Sexually Suggestive Comment Not Enough to Establish Sexual Harassment
As we wrote in a prior post about the case of Reeves v. C.H. Robinson on sexual harassment, an employee complaining about sexual harassment in the workplace must prove that harassment was severe and pervasive, and not merely sporadic or occasional. Unfortunately for the employee in a recent case, Webb-Edwards v. Orange County Sherriff’s Office, even though she experienced considerable harassment from her supervisor, it was not severe and pervasive enough to give rise to a valid claim of sexual harassment.

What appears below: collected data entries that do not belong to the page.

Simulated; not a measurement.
{"formula": "RhP3", "space_group": "Im-3", "property": "optical response and colour of a metal", "method": {"name": "r²SCAN", "program": "dft", "known_error": "In our tests on 21 metals, its reflectance near 633 nm missed the measured one by 4 percentage points in the median, but by 19 to 28 in copper, TiN and AuAl₂, and in an earlier test by 38 in VN."}, "notes": ["The spectrum is that of independent particles, without local fields or spin–orbit coupling. The free electrons' damping isn't calculated, but taken as 0.1 eV. The transitions between bands are smeared by 0.1 eV, and their lifetimes, which would smooth peaks and dips, are left out.", "A reflectance is a flat surface's at normal incidence, and the colour is that of its mirror reflection in daylight. They and ε are means over polarisations. The film is free-standing and has that mean ε, and the sunlight is AM1.5G. The sphere is far smaller than the wavelength, and a value for a range is a mean over photon energy."], "caution": "Some of these results are doubtful; see the notes after them.", "structure": {"cell": {"a": 8.026}, "sites": [["Rh", "8c", 0.25, 0.25, 0.25], ["P", "24g", 0, 0.1396, 0.355]], "relaxed_in": "r²SCAN", "starting_structure": "a calculated one from the Materials Project"}, "values": {"unscreened_plasma_energy_of_free_electrons_eV": null, "lowest_plasmon_eV": null, "interband_onset_eV": 1.32, "reflectance_percent": {"450 nm": 47, "550 nm": 44, "633 nm": 42, "650 nm": 41}, "permittivity_at_633_nm": {"ε1": 22, "ε2": 3.0}, "interband_ε2": {"0.5 eV": 0.31, "0.75 eV": 0.12, "1 eV": 0.36, "1.25 eV": 0.81, "1.5 eV": 1.4, "2 eV": 3.6, "3 eV": 17, "5 eV": 15}, "colour_CIELAB": {"L*": 72, "a*": 0, "b*": -4, "C*": 4}, "sunlight_absorbed_by_an_opaque_piece_percent": 59, "daylight_through_a_10_nm_film_percent": 32, "absorption_of_a_small_sphere_in_water_um2_per_um3": {"400 to 700 nm": 3.4, "700 to 1350 nm": 0.38}, "mean_interband_ε2_from_800_to_2500_nm": 0.56}, "ground_state": {"method": "r²SCAN", "program": "dft", "energy_above_hull_meV_per_atom": 0, "magnetic_order": "none"}, "notes_on_the_results": {"notes": ["In this method it is a semimetal, whose few free carriers depend on how the Fermi level is smeared. Their plasma energy comes out about 0.9 eV, which is too rough to count as a value, and the plasmon gets none either.", "Up to 8 eV, the mean ε₂ of the transitions between bands has a local peak of 23 at 3.7 eV. It first reaches 1 at 1.32 eV.", "The absorption of a small sphere of it in water has no strong, clear peak between 0.5 and 5 eV, but rises to 34 μm² per μm³ by 5 eV. The sphere's plasmon needs ε₁ near −3.5 and a small ε₂.", "The remaining notes are on the crystal's structure and ground state.", "The ground state's bands, in r²SCAN, touch or overlap only slightly, and that functional can close a real gap."]}, "run_times": {"this_property": ["r²SCAN single point with independent-particle optics (16 atoms, 256 k-points, 98 empty bands): 12 min on 4 vCPUs (AMD EPYC)."]}}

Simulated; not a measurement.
{"formula": "Ca6Tc2N6H", "space_group": "R-3", "property": "Bader charges", "method": {"name": "r²SCAN, with Bader's analysis of the density", "program": "our DFT code", "known_error": "In our tests on over 100 crystals, our DFT code's and VASP's mean charges of an element differed by 0.01 e in the median, and by about 0.3 e at most, in perchlorates, where our DFT code's match a calculation with all the electrons."}, "notes": ["A Bader charge is not an oxidation state: in a salt it's usually smaller, and in an alloy it also counts how the atoms share the space.", "Our own script averages the atoms' charges, and gives any maximum of the density on a bond between two like atoms of a non-metal or metalloid to those atoms.", "Electrons between the atoms, as in an electride, count as an atom's unless the density has a maximum there."], "caution": "The crystal's structure or ground state is in some doubt; see the notes after the results.", "values": {"mean_charges_e": {"Ca": 1.44, "Tc": 1.03, "N": -1.65, "H": -0.8}, "mean_basin_volumes_Å3": {"Ca": 12.7, "Tc": 14.9, "N": 16.8, "H": 14.6}}, "structure": {"cell": {"a": 9.061, "c": 9.342}, "sites": [["Ca", "18f", 0.0541, 0.269, 0.1564], ["Tc", "6c", 0, 0, 0.3771], ["N", "18f", 0.0443, 0.2179, 0.687], ["H", "3a", 0, 0, 0]], "relaxed_in": "r²SCAN", "starting_structure": "a guess, made by putting other elements into another crystal's structure, and relaxing or resizing it with learned potentials"}, "ground_state": {"method": "r²SCAN", "program": "our DFT code", "energy_above_hull_meV_per_atom": 0, "magnetic_order": "ferromagnetic", "kind_of_order_is_decided_in_this_method": false}, "notes_on_the_results": {"notes": ["The remaining notes are on the crystal's structure and ground state.", "The magnetic order is undecided, since the lowest states are too close to rank with confidence. DFT often gives a metal weak moments that the real one lacks, so this one's may not be real.", "The ground state's Fermi level lies about 0.2 eV above a gap of about 0.9 eV, with 1 electron between them for every 15 atoms."]}, "run_times": {"this_property": ["Our DFT code, r²SCAN single point with Bader charges (15 atoms, 432 k-points, spin-polarised): 2.3 min on 16 vCPUs (Intel Xeon)."]}}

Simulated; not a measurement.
{"formula": "Sr2ScNpO6", "space_group": "P2_1/c", "property": "magnetic ground state among collinear orders", "method": {"name": "r²SCAN", "program": "dft", "known_error": "On compounds of Ce, Yb and the actinides in our tests, it told rightly whether a magnet has a net moment or is an antiferromagnet in 29 of 41, and gave moments to 30 of 43 that have no magnetic order."}, "notes": ["The moments are spins alone, and a site's is that within a sphere whose radius is about 0.4 of its atom's shortest bond.", "A label such as O1 counts that element's sites, in the structure's order.", "The values with spin–orbit coupling rest on a further run, with no atom moved and the spins started along c. All the others leave it out. A small change in an actinide's spin doesn't show that the coupling matters little.", "A partly filled 5f shell has several states in r²SCAN, and a calculation can end in one that is up to 0.1 eV per atom above the lowest, with another gap and another ranking of the magnetic orders.", "The moments on neptunium are the spins alone, without the orbital moment, which opposes the spin and is usually as large or larger. The real moments on neptunium, and their order, may be quite different, or they may vanish.", "r²SCAN puts the filled 5f levels of neptunium too high and the empty ones too low, so the real gap may be much wider than r²SCAN's, as it was by 1.5 to 2 eV in our tests of three dioxides."], "caution": "Some of these results are doubtful; see the notes after them.", "structure": {"cell": {"a": 5.852, "b": 5.884, "c": 10.143, "beta": 125.41}, "sites": [["Sr", "4e", 0.2423, 0.0355, 0.7493], ["Sc", "2a", 0, 0, 0], ["Np", "2d", 0.5, 0, 0.5], ["O", "4e", 0.1671, 0.2107, 0.4588], ["O", "4e", 0.2431, 0.7104, 0.4567], ["O", "4e", 0.3312, 0.0228, 0.2488]], "relaxed_in": "r²SCAN", "starting_structure": "a calculated one from the Alexandria database"}, "values": {"magnetic_order": "antiferromagnetic", "kind_of_order_is_decided_in_this_method": true, "net_moment_μB_per_formula_unit": 0.0, "site_moments_μB": {"Np": [1.81, -1.81], "O1": [0.03, -0.03], "O2": [0.03, -0.03], "O3": [0.03, -0.03]}, "with_spin_orbit": {"sizes_of_spin_moments_μB": {"Np": 1.67}}, "without_it_on_the_same_k_points": {"sizes_of_spin_moments_μB": {"Np": 1.81}}, "list_of_orders": [{"order": "the ground state's order (spins opposed in 3/5 of the Np–Np pairs at 5.86 Å and none at 5.88 Å)", "energy_meV_per_magnetic_atom": -0.5}, {"order": "spins opposed in 2/5 of the Np–Np pairs at 5.86 Å and none at 5.88 Å", "energy_meV_per_magnetic_atom": 0.0}, {"order": "parallel spins", "energy_meV_per_magnetic_atom": 0}, {"order": "spins opposed in 2/5 of the Np–Np pairs at 5.86 Å and all at 5.88 Å", "energy_meV_per_magnetic_atom": 0.1}]}, "ground_state": {"method": "r²SCAN", "program": "dft", "energy_above_hull_meV_per_atom": 0}, "notes_on_the_results": {"notes": ["By their coarse meshes of k-points, the list's energies can be several meV off.", "The lowest orders that were compared lie within 1 meV per magnetic atom of each other, so in this method the crystal would order only below about 10 K, if at all, unless other pairs of spins couple more strongly.", "Spins are opposed in 3/5 of the Np–Np pairs at 5.86 Å and in none at 5.88 Å. The spins form alternating (1 0 −2) layers, 4.8 Å apart.", "This is the lowest state found from nine collinear starts. The list's distances and energies, per Np, are from rougher runs with fewer k-points, on the structure relaxed from parallel spins. With the full k-points, and relaxed only where that promised a gain, this state lies 0.5 meV per Np below parallel spins. Relaxing this order promised next to no gain, so its structure is the one to which the parallel start relaxed. The list leaves out further states, from +0.3 up."]}}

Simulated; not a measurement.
{"formula": "Cu3Al", "space_group": "Pm-3m", "property": "core-level shift in X-ray photoemission", "of": {"line": "Al 2p", "reference": "aluminium, in space group 225"}, "method": {"name": "r²SCAN without spin–orbit coupling, with a core electron lifted to the Fermi level on one atom in a supercell of 64 atoms, and the valence electrons relaxed (ΔSCF). Our own script subtracts the reference crystal's result", "program": "VASP 6.6.1", "known_error": "In our tests on 43 lines of metals it missed the measured shifts by 0.3 eV on average, and Pd's and Pt's in intermetallics were about 0.6 too high."}, "notes": ["A positive shift is a higher binding energy than the reference's. The initial-state part is from the level's depth in the ground state, and the screening part is positive where the hole is screened less well than in the reference. Satellites, vibrations and surfaces are left out.", "The level's depth is from the crystal's own cell, and the screening part from two runs of the supercell with the same settings, with the hole and without. There the hole's atom is a species of its own, and the others may have softer PAW files.", "The reference was calculated at its measured structure."], "values": {"binding_energy_from_the_fermi_level_eV": 72.51, "binding_energy_shift_eV": -0.19, "initial_state_part_eV": -0.39, "screening_part_eV": 0.2, "counted_from": "the Fermi level", "reference_counted_from": "the Fermi level"}, "structure": {"cell": {"a": 3.642}, "sites": [["Cu", "3c", 0, 0.5, 0.5], ["Al", "1a", 0, 0, 0]], "relaxed_in": "r²SCAN", "starting_structure": "an ordered model of a disordered alloy, made by putting other elements into a structure from the Materials Project or the Crystallography Open Database and relaxing it with the learned potential PET-OMat"}, "ground_state": {"method": "r²SCAN", "program": "our DFT code", "energy_above_hull_meV_per_atom": 11, "magnetic_order": "none"}, "notes_on_the_results": {"notes": ["The remaining notes are on the crystal's structure and ground state.", "The crystal lies 11 meV per atom above another structure of this formula, one from the Materials Project in space group Pmmn."]}, "run_times": {"this_property": ["VASP, r²SCAN ground state with its core levels, 2 runs: 12 s (1 atom, 23×23×23 k-mesh) and 28 s (4 atoms, 4,394 k-points) on 16 vCPUs (AMD EPYC).", "VASP, r²SCAN ΔSCF core-level binding energy from a ground state and a core-hole run, 2 runs: 77 s (27 atoms, 4×4×4 k-mesh) and 5.5 min (64 atoms, 3×3×3 k-mesh) on 16 vCPUs.", "Together these used 2.0 vCPU-hours.", "Its runs, timed or not, include those on its reference."]}}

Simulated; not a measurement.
{"formula": "CsYGeI6", "space_group": "P312", "property": "electric field gradients and quadrupole couplings", "method": {"name": "r²SCAN+rVV10", "program": "dft", "known_error": "In our tests on 74 crystals, 83 quadrupole couplings of various elements lay typically 10% from the measured ones, and within 25% four times in five, though small ones can be far off."}, "notes": ["The gradients are for atoms at rest. Vzz is the tensor's principal value of largest size. A coupling is the size of eQVzz/h, for the isotope's tabulated quadrupole moment Q (Stone, IAEA, INDC(NDS)-0833, 2021).", "Spin–orbit coupling is left out, which can move the gradients at and beside I. In our tests it moved some heavy elements' by next to nothing, and Bi's in Bi₂Se₃ by over half.", "The remaining notes are on the crystal's structure and ground state.", "The gap of a halide in r²SCAN+rVV10 is typically 25 to 35% too narrow, by our tests.", "With spin–orbit coupling a gap in r²SCAN+rVV10 is usually too narrow, so it needn't be nearer the real one than the gap without."], "values": {"sites": {"Cs": {"Vzz_1e21_V_per_m2": -3.74, "asymmetry": 0.0, "isotope": "133Cs", "quadrupole_coupling_size_MHz": 0.31, "highest_NQR_line_MHz": 0.066}, "Y": {"Vzz_1e21_V_per_m2": -0.067, "asymmetry": 0.0}, "Ge": {"Vzz_1e21_V_per_m2": -0.63, "asymmetry": 0.0, "isotope": "73Ge", "quadrupole_coupling_size_MHz": 2.97, "highest_NQR_line_MHz": 0.495}, "I": {"Vzz_1e21_V_per_m2": -20.7, "asymmetry": 0.75, "Vzz_axis": "at 89° to its shortest bond (to Ge)", "isotope": "127I", "quadrupole_coupling_size_MHz": 345, "highest_NQR_line_MHz": 95.0}}}, "structure": {"cell": {"a": 7.715, "c": 8.451}, "sites": [["Cs", "1a", 0, 0, 0], ["Y", "1d", "1/3", "2/3", 0.5], ["Ge", "1f", "2/3", "1/3", 0.5], ["I", "6l", 0.368, 0.003, 0.7059]], "relaxed_in": "r²SCAN+rVV10", "starting_structure": "a calculated one from the Alexandria database"}, "ground_state": {"method": "r²SCAN+rVV10", "program": "dft", "energy_above_hull_meV_per_atom": 48, "magnetic_order": "none"}, "notes_on_the_results": {"notes": ["By Löwdin's projections, I's p orbital along the axis of Vzz holds 1.88 electrons, and the two across it 1.70 each on average. These counts move charge from anions to cations, so they compare only between sites with like neighbours, and to about 0.03 electron. In our tests an imbalance of under 0.2 electron followed the gradient poorly."]}, "run_times": {"this_property": ["r²SCAN+rVV10 single point with electric field gradients (9 atoms, 5×5×5 k-mesh): 49 s on 4 vCPUs (Intel Xeon).", "r²SCAN+rVV10 single point (9 atoms, 5×5×5 k-mesh): 71 s on 4 vCPUs (Intel Xeon).", "Together these used 8.0 vCPU-minutes."]}}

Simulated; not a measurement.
{"formula": "YbPO4", "space_group": "I4_1/amd", "property": "a calculation that gave no result", "of": "the optical frequencies, with the atoms that move in each", "method": {"name": "lattice dynamics at Γ, starting from the crystal as relaxed in HSE06", "program": "our DFT code", "in_general": "The harmonic frequencies at the zone centre of the primitive cell are calculated in the ground state's own method and magnetic order, for a metal or an insulator. They leave out the longitudinal shift, anharmonicity and the rest of the zone, so they can't show that a crystal is stable. Against 15 or more crystals' measurements, r²SCAN's and HSE06's highest frequency was typically 2 or 3% off, more if soft. Our DFT code gives the force constants, or VASP the forces on displaced atoms, from which our own scripts take them. The scripts impose the crystal's symmetry and the acoustic sum rule, and find the modes."}, "notes": ["Its times may leave out other runs that it had begun."], "structure": {"origin_choice": 2, "cell": {"a": 6.855, "c": 5.962}, "sites": [["Yb", "4a", 0, 0.75, 0.125], ["P", "4b", 0, 0.25, 0.375], ["O", "16h", 0, 0.0751, 0.2135]], "relaxed_in": "HSE06", "starting_structure": "a measured one from the Crystallography Open Database"}, "notes_on_the_results": {"notes": ["The electrons, or their response, did not reach self-consistency."]}, "run_times": {"this_calculation": ["Our DFT code, HSE06 DFPT Γ-point phonons with their ground state, with its SCF unconverged, 2 runs (24 atoms, 16 k-points, spin-polarised): 53 s to 2.5 min each on 32 vCPUs (Intel Xeon)."]}}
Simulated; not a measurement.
{"formula": "Zr9Mo4S", "space_group": "P6_3/mmc", "property": "electric field gradients and quadrupole couplings", "method": {"name": "r²SCAN", "program": "dft", "known_error": "In our tests on 74 crystals, 83 quadrupole couplings of various elements lay typically 10% from the measured ones, and within 25% four times in five, though small ones can be far off."}, "notes": ["The gradients are for atoms at rest. Vzz is the tensor's principal value of largest size. A coupling is the size of eQVzz/h, for the isotope's tabulated quadrupole moment Q (Stone, IAEA, INDC(NDS)-0833, 2021). A site's number counts its element's sites in the structure's order."], "values": {"sites": {"Zr1": {"Vzz_1e21_V_per_m2": -13.4, "asymmetry": 0.42, "isotope": "91Zr", "quadrupole_coupling_size_MHz": 56.8, "highest_NQR_line_MHz": 16.5}, "Zr2": {"Vzz_1e21_V_per_m2": 3.2, "asymmetry": 0.69, "isotope": "91Zr", "quadrupole_coupling_size_MHz": 13.6, "highest_NQR_line_MHz": 3.79}, "Mo1": {"Vzz_1e21_V_per_m2": 7.48, "asymmetry": 0.0, "isotope": "95Mo", "quadrupole_coupling_size_MHz": 3.98, "highest_NQR_line_MHz": 1.19}, "Mo2": {"Vzz_1e21_V_per_m2": 3.39, "asymmetry": 0.54, "isotope": "95Mo", "quadrupole_coupling_size_MHz": 1.8, "highest_NQR_line_MHz": 0.515}, "S": {"Vzz_1e21_V_per_m2": -2.75, "asymmetry": 0.0, "Vzz_axis": "along c", "isotope": "33S", "quadrupole_coupling_size_MHz": 4.61, "highest_NQR_line_MHz": 2.3}}}, "structure": {"cell": {"a": 8.747, "c": 8.616}, "sites": [["Zr", "6h", 0.5403, 0.0806, 0.25], ["Zr", "12k", 0.1972, 0.3944, 0.0485], ["Mo", "2a", 0, 0, 0], ["Mo", "6h", 0.8918, 0.7836, 0.25], ["S", "2c", "1/3", "2/3", 0.25]], "relaxed_in": "r²SCAN", "starting_structure": "a calculated one from the Materials Project"}, "ground_state": {"method": "r²SCAN", "program": "dft", "energy_above_hull_meV_per_atom": 26, "magnetic_order": "none"}, "notes_on_the_results": {"notes": ["By Löwdin's projections, S's p orbital along the axis of Vzz holds 1.57 electrons, and the two across it 1.53 each on average. These counts move charge from anions to cations, so they compare only between sites with like neighbours, and to about 0.03 electron. In our tests an imbalance of under 0.2 electron followed the gradient poorly.", "At Zr1, Zr2, Mo1 and Mo2, a coarser mesh of k-points may change the gradient by up to a quarter, or by 0.04 × 10²¹ V/m² where it is small."]}, "run_times": {"this_property": ["r²SCAN single point with electric field gradients, 2 runs (28 atoms): 11 s (5×5×5 k-mesh) and 32 s (6×6×6 k-mesh) on 16 vCPUs (Intel Xeon).", "r²SCAN single point (28 atoms, 6×6×6 k-mesh): 65 s on 16 vCPUs (Intel Xeon).", "Together these used 29 vCPU-minutes."]}}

Elaine Webb-Edwards was a deputy sheriff in the Orange County, Florida Sheriff’s Office. Her supervisor made a number of sexually charged comments that offended her, such as, “you look hot,” and “you’d look better if you’d wear tighter clothes.” On one occasion, when the employee and her supervisor were riding alone in a squad car, and the employee was speaking to her husband on her cell phone about lunch plans, the supervisor grabbed the phone out of the employee’s hands and told her husband, “I don’t know what you’re saying, but I’m eating your wife.”
After the employee complained about these comments, the supervisor stopped making them, but he continued to look at her from time to time in a way that made her feel uncomfortable.
The employee eventually filed a sexual harassment suit in federal court. The County, however, moved for summary judgment, which the court granted, finding that the alleged sexual harassment was not sufficiently severe and pervasive to create an abusive and hostile work environment. On the employee’s appeal, the Eleventh Circuit affirmed the judgment. The court held that even though the comments were made on a regular basis, they made the employee feel uncomfortable, and they were “taunting and boorish,” because they were not physically threatening or humiliating, and the supervisor never actually touched Ms. Webb-Edwards, a reasonable person in her shoes would not have found the supervisor’s conduct sufficiently hostile or abusive to support her claim of sexual harassment. The court did take special pains to note that although it was particularly concerned about the “eating your wife” comment, it concluded that this comment was still not sufficiently abusive, even in conjunction with the other offensive conduct, to establish a sexual harassment claim.
To get a good overview of the current state of sexual harassment law as it applies in the State of Georgia, take a look at the Webb-Edwards case as well as the Reeves case.